WORK REQUIRED
Using the entries that follow, state how many lines contain the word "estimate". The response is that number and nothing more.

LISTED ENTRIES

DFT results

| Compound | Space group | Functional | Calculated smallest direct gap [eV] |
|---|---|---|---|
| YTlBr4 | Cmmm | LDA | 2.396 |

First-principles data

## FeNi4Zn3 (P4/mmm)
SevenNet-0 (machine-learned potential) results
bulk modulus B0: 137 GPa

## Ca2 Cu4 Mg1 (I4/mcm)
PET-OMAD-S (machine-learned potential) results
bulk modulus B0: 50 GPa

## Cu5 Pd3 Sn3 (Cm)
PET-OMat-S (machine-learned potential) results
bulk modulus B0: 114 GPa

## CdHgZn2TeSe3 (Pm)
PET-MAD-S 1.6 (machine-learned potential) results
bulk modulus B0: 49 GPa

## Au1 Bi2 Cs3 Rb2 (R3̄m)
DFT-r2SCAN results
bulk modulus B0: 14 GPa

## Cu1 In1 Pd1 Ti1 (F4̄3m)
DFT-PBEsol results
bulk modulus B0: 150 GPa

## Ge1 Ni1 Zr4 (I422)
PET-OMat-S (machine-learned potential) results
bulk modulus B0: 106 GPa

## Pb3 S2 Se1 (P2₁/m)
MACE-MPA-0 (machine-learned potential) results
bulk modulus B0: 47 GPa

## Cd1 K4 Mg1 Sn2 (P6̄m2)
DFT-PBEsol results
bulk modulus B0: 14 GPa

## Na2AgCl3 (Fmmm)
DFT-r2SCAN results
bulk modulus B0: 35 GPa

## La1 Pd1 Rh1 Si2 (I4̄m2)
SevenNet-l3i5 (machine-learned potential) results
bulk modulus B0: 124 GPa

## Al2 Mg1 S2 Se2 (C2)
PET-OMat-S+D3(BJ) (machine-learned potential) results
bulk modulus B0: 44 GPa

## Cr1 Ir2 Rh1 (I4/mmm)
PET-OMat-S (machine-learned potential) results
bulk modulus B0: 277 GPa

## AgCu2Al2 (P4/mbm)
EAM (force field) results
bulk modulus B0: 103 GPa

## Ag1 Pd2 Sn1 (Fm3̄m)
DFT-HSE06 results
bulk modulus B0: 139 GPa

## As2 Ga3 In1 Sb2 (Cm)
PET-OMat-S (machine-learned potential) results
bulk modulus B0: 48 GPa

## Al3 Ga1 O4 (C2)
DFT-r2SCAN results
bulk modulus B0: 110 GPa

## Cr1 Fe2 Ni5 (I4/mmm)
DFT-PBEsol results
remark: doubtful
bulk modulus B0: 212 GPa

## Ba1 Cd2 Hg2 Sr1 (Imm2)
PET-OMAD-S (machine-learned potential) results
bulk modulus B0: 35 GPa

## O6 Sc1 Ta1 Ti1 (P4₂nm)
SevenNet-0+D3(BJ) (machine-learned potential) results
bulk modulus B0: 206 GPa

## B1 Sb2 Ti2 Zr4 (Amm2)
PET-OMat-S (machine-learned potential) results
bulk modulus B0: 117 GPa

## Br2 K2 Na2 O1 (I4/mmm)
DFT-PBEsol results
bulk modulus B0: 19 GPa

## Se1 Te1 Zr2 (Amm2)
DFT-r2SCAN results
bulk modulus B0: 106 GPa

## Co7 Ti6 (R3̄m)
MEAM (force field) results
bulk modulus B0: 172 GPa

First-principles data

| Formula | Space group | System | Theory | Remark | Result |
|---|---|---|---|---|---|
| ordered Hf0.5Ti2.5C2 | P3m1, trigonal | - | AM05 | doubtful: it includes the strain energy of another functional's geometry | formation energy -0.7 eV per atom |
| HfTi2Ga4 | Immm, orthorhombic | at 16 GPa | OFR2 | - | density of states within about 0.2 eV of the Fermi level 0.406 states/eV per atom |
| Ru2FeAl | Fm-3m, cubic | +0.8% biaxial strain in the (110) plane | DFT-PBEsol | not the ground state | orbital moment of the most magnetic element 0.077 μB; energy relative to the unstrained cell 2.274 meV/atom; mean in-plane stress, positive in tension 3.626 GPa |
| BaAgNiAl5 | C2/m, monoclinic | -0.75% uniaxial strain along [010] | DFT (r2SCAN) | - | density of states within about 0.4 eV of the Fermi level 0.301 states/eV per atom; energy relative to the unstrained cell 0.398 meV/atom; uniaxial stress, positive in tension -0.873 GPa |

Computed values

Task: estimate the EAM (force field) result for Zr3Ni (Pm-3n).
Answer: volume 19.8 Å³ per atom

Q: What does r2SCAN+SOC give for HfTiW2Si4 (Pmmm)?
A: The density of states within about 0.2 eV of the Fermi level is 0.491 states/eV per atom.

Q: What does MS-PBEl give for Nb3TaMo4 (P4/mmm, No. 123) (remark: doubtful: it includes the strain energy of another functional's geometry)?
A: The formation energy is -0.15 eV per atom.

Task: estimate the DFT (LDA) result for In2AlGa5P6Bi2 (Pm, No. 6) (remark: doubtful: it includes the strain energy of another functional's geometry).
Answer: formation energy -0.16 eV per atom

Task: estimate the MACE-MPA-0 (machine-learned potential) result for Ba2ZnBi2 (Ibam, No. 72) (+1.2% uniaxial strain along [010]).
Answer: volume 38.9 Å³ per atom
As measured, unstrained Ba2ZnBi2 (Ibam) has a volume of 36.96 Å³/atom (200 K, diffraction).

Task: estimate the r2SCAN+rVV10 result for Sr2ZrPbO6 (P21/c, No. 14) (remark: doubtful: it includes the strain energy of another functional's geometry).
Answer: formation energy -2.88 eV per atom

Task: estimate the r2SCAN+SOC result for MgCdSSe (R3m, No. 160).
Answer: volume 25.7 Å³ per atom

Task: estimate the SevenNet-l3i5 (machine-learned potential) result for PdNiSn4 (P4/mmm, No. 123) (remark: without LO-TO splitting).
Answer: highest zone-center phonon frequency 123 cm⁻¹

Task: estimate the PET-OMAD-S+D3(BJ) (machine-learned potential) result for C16H30Si2 (P-1, No. 2) (at 2 GPa).
Answer: volume 7.5 Å³ per atom
In the lab, C16H30Si2 (P-1) at ambient pressure shows a volume of 9.78 Å³/atom (178 K, diffraction).

Q: What does DFT-r2SCAN give for FeAgO4 (I-4, No. 82) (+0.8% biaxial strain in the (100) plane)?
A: The density of states within about 0.2 eV of the Fermi level is 0.356 states/eV per atom, the spin polarisation near the Fermi level is 63.15 % and the largest spin moment on one atom is 1.102 μB.

Q: What does r2SCAN+D3(BJ)-ATM give for C14H4O12 (P-1, No. 2)?
A: The calculated smallest direct gap is 2.208 eV.

Task: estimate the DFT-HSE06 result for LiMgPtBi (F-43m, No. 216) (on the lattice of LiMgPtSb).
Answer: Poisson's ratio (Hill average) 0.378, longitudinal speed of sound in a polycrystal 3.838 km/s, transverse speed of sound in a polycrystal 1.702 km/s and elastic Debye temperature 222.9 K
PET-OMat-S (machine-learned potential) run on tetragonal Rb₂HgGeSe₄ (I4̄, No. 82) finished: minimum optical phonon frequency ω_min at the Γ point (imaginary modes negative) = 20.82 cm⁻¹
r2SCAN run on tetragonal Sc₅HfCu₄ intermetallic (P4/mmm, No. 123), Nb dopant on a Hf site, 1 in 4 finished: unit cell dimension a = 3.205 Å, c = 17.58 Å, mean dopant-site bond length (CN = 12) = 3.170 Å, ΔV/V (per-atom volumes) = -0.845 %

Mg3Ga in No. 221 | DFT-PBEsol | ξ_clean 1411 nm | electron–phonon coupling constant times mean square phonon energy 142 meV² | λL (clean limit) 30 nm | electron-phonon-coupling-weighted log-average phonon energy 13.5 meV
Compound	Space group	Method	Result
GdGa2	P6/mmm, hexagonal	r2SCAN	optical dielectric constant (real part, 633 nm) -0.07; imaginary relative permittivity (2nk) at 633 nm 14
Na3Co(CO3)2Cl	Fd-3	HSE06	size of the largest magnetic moment inside any cobalt atomic sphere 2.66 μ_B
InGa2NpCl6	R3	r2SCAN+rVV10	energy above hull (E_hull) 168 meV atom⁻¹; cohesive energy per atom 3.59 eV/atom; mass density 4.04 g/cm3; ΔHf (incl. SOC) -1.413 eV/atom
Mg2Ag3Ge	P63/mmc	r2SCAN	mean Bader effective charge QB of Mg 1.54 e; mean Bader effective charge QB of Ag -0.80 e; mean Bader effective charge QB of Ge -0.68 e
H5BNCl	Cmc21, orthorhombic	HSE06	calculated lowest direct bandgap 7.38 eV; calculated E_gap with SO coupling 7.20 eV
CuPt-ordered InGaAs2	R3m	r2SCAN+rVV10	occupation n_4s per As atom 1.5; mean energy of the filled arsenic 4s states measured from the valence band edge -10.92 eV; occupation n_4p per As atom 3.7; mean energy of the filled arsenic 4p states measured from the valence band edge -2.91 eV
YIrSn2	Cmcm, orthorhombic	r2SCAN	K0 106 GPa
Y5Bi2Sb2	Cmce, orthorhombic	r2SCAN+rVV10	bismuth electric field gradient (Vzz) -13.9 ×10²¹ V/m²; ηQ(Bi) 0.80; magnitude of e²qQ/h at the Bi site 142 MHz; highest-frequency Bi NQR line 22.3 MHz; antimony electric field gradient (Vzz) 3.53 ×10²¹ V/m²; ηQ(Sb) 0.42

Simulation summary

With GGA-PBEsol, we obtain for GeTe (germanium monotelluride) (#194) a volume per atom of 32.3 A^3/atom. When GeTe (Fm-3m) is measured, the volume is 27.16 Å³/atom (diffraction). With rSCAN, we obtain for InBP2 (#115) a volume per atom of 17.8 A^3/atom. Calculations on Ti3VAl2C2 (P3m1) (-1% biaxial strain in the (0001) plane) with MACE-MPA-0 (machine-learned potential) yield a volume per atom of 13.1 A^3/atom. With GGA-PBEsol, we obtain for NbMoRh6 (#187) a volume per atom of 14.0 A^3/atom. With GGA-PBE, we obtain for LaPt5 (#191) a volume per atom of 19.0 A^3/atom. When it is measured, the volume is 18.42 Å³/atom (diffraction). Calculations on rock-salt zinc sulphide (#225) with PET-OMat-S (machine-learned potential) yield a volume per atom of 16.7 A^3/atom. Measurements on ZnS (4-layer polytype, P63mc) find a volume of 19.81 Å³/atom (diffraction). Calculations on Ag2InSb (#51) with LDA yield a volume per atom of 22.1 A^3/atom. With GGA-PBEsol, we obtain for AuIn2 (#225) a volume per atom of 23.1 A^3/atom. In experiments on it, the volume is 22.91 Å³/atom (diffraction).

Simulation summary

tetragonal ZrPt2In intermetallic (P4/mmm, #123) | HSE06 (remark: doubtful: it includes the strain energy of another functional's geometry) | energy difference ΔE with respect to the Fm-3m ordered configuration 175.7 meV atom⁻¹
tetragonal HfCo2Sn intermetallic (P4/mmm, #123) | PBEsol | energy difference ΔE with respect to the Fm-3m ordered configuration 166.5 meV atom⁻¹
MgPd2Zn (Pm-3m) | MS0 (remark: doubtful: it includes the strain energy of another functional's geometry) | energy difference ΔE with respect to the Fm-3m ordered configuration 6.249 meV atom⁻¹
cubic HgSnBi2 intermetallic (Pm-3m, #221) | LDA (remark: doubtful: it includes the strain energy of another functional's geometry) | energy difference ΔE with respect to the Fm-3m ordered configuration 32.36 meV atom⁻¹
tetragonal MgNi2Ga intermetallic (P4/mmm, #123) | PBEsol (remark: doubtful) | energy difference ΔE with respect to the Fm-3m ordered configuration 8.226 meV atom⁻¹
tetragonal cesium cadmium zinc fluoride Cs2CdZnF6 (P4/mmm, #123), P4/mmm-type order, 33% pairs of dissimilar atoms | r2SCAN | energy difference ΔE with respect to the Fm-3m ordered configuration 15.53 meV atom⁻¹
tetragonal SFMO (Sr2FeMoO6) (P4/mmm, #123), P4/mmm-type order, 33% pairs of dissimilar atoms | BEEF-vdW (remark: doubtful: it includes the strain energy of another functional's geometry) | energy difference ΔE with respect to the Fm-3m ordered configuration 29.85 meV atom⁻¹
tetragonal magnesium hexafluorozirconate (MgZrF6) (P4/mmm, #123), P4/mmm-type order, 33% pairs of dissimilar atoms | HISS (remark: doubtful: it includes the strain energy of another functional's geometry) | energy difference ΔE with respect to the Fm-3m ordered configuration 294.5 meV atom⁻¹
Pd2AuTl (Pm-3m) | SCAN (remark: doubtful: it includes the strain energy of another functional's geometry) | energy difference ΔE with respect to the Fm-3m ordered configuration 38.83 meV atom⁻¹
tetragonal barium titanium tin oxide Ba2TiSnO6 (P4/mmm, #123), P4/mmm-type order, 33% pairs of dissimilar atoms | r2SCAN0 (remark: doubtful: it includes the strain energy of another functional's geometry) | energy difference ΔE with respect to the Fm-3m ordered configuration 11.48 meV atom⁻¹
RbK2P (Pm-3m) | LDA (remark: doubtful: it includes the strain energy of another functional's geometry) | energy difference ΔE with respect to the Fm-3m ordered configuration 207.9 meV atom⁻¹
FeRh2In (P4/mmm), P4/mmm order with 67% unlike pairs | RPA@PBEsol (remark: doubtful: it includes the strain energy of another functional's geometry) | energy difference ΔE with respect to the Fm-3m ordered configuration 44.29 meV atom⁻¹
Ba2CoOsO6 (P4/mmm), P4/mmm order with 67% unlike pairs | PET-OMat-S (machine-learned potential) | energy difference ΔE with respect to the Fm-3m ordered configuration 51.80 meV atom⁻¹
tetragonal Pt6AlIn intermetallic (P4/mmm, #123), P4/mmm-type order, 67% pairs of dissimilar atoms | AM05 (remark: doubtful: it includes the strain energy of another functional's geometry) | energy difference ΔE with respect to the Fm-3m ordered configuration -12.42 meV atom⁻¹
tetragonal barium ruthenium niobium oxide Ba2RuNbO6 (P4/mmm, #123), P4/mmm-type order, 67% pairs of dissimilar atoms | PBEsol (remark: doubtful) | energy difference ΔE with respect to the Fm-3m ordered configuration 15.67 meV atom⁻¹
Fe6PtNi (P4/mmm), P4/mmm order with 33% unlike pairs | PBEsol (remark: doubtful: the cells may differ in a second way, such as a distortion that only some of them made, so their differences needn't come from the stated change) | energy difference ΔE with respect to the Fm-3m ordered configuration -20.45 meV atom⁻¹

TASK OUTPUT
8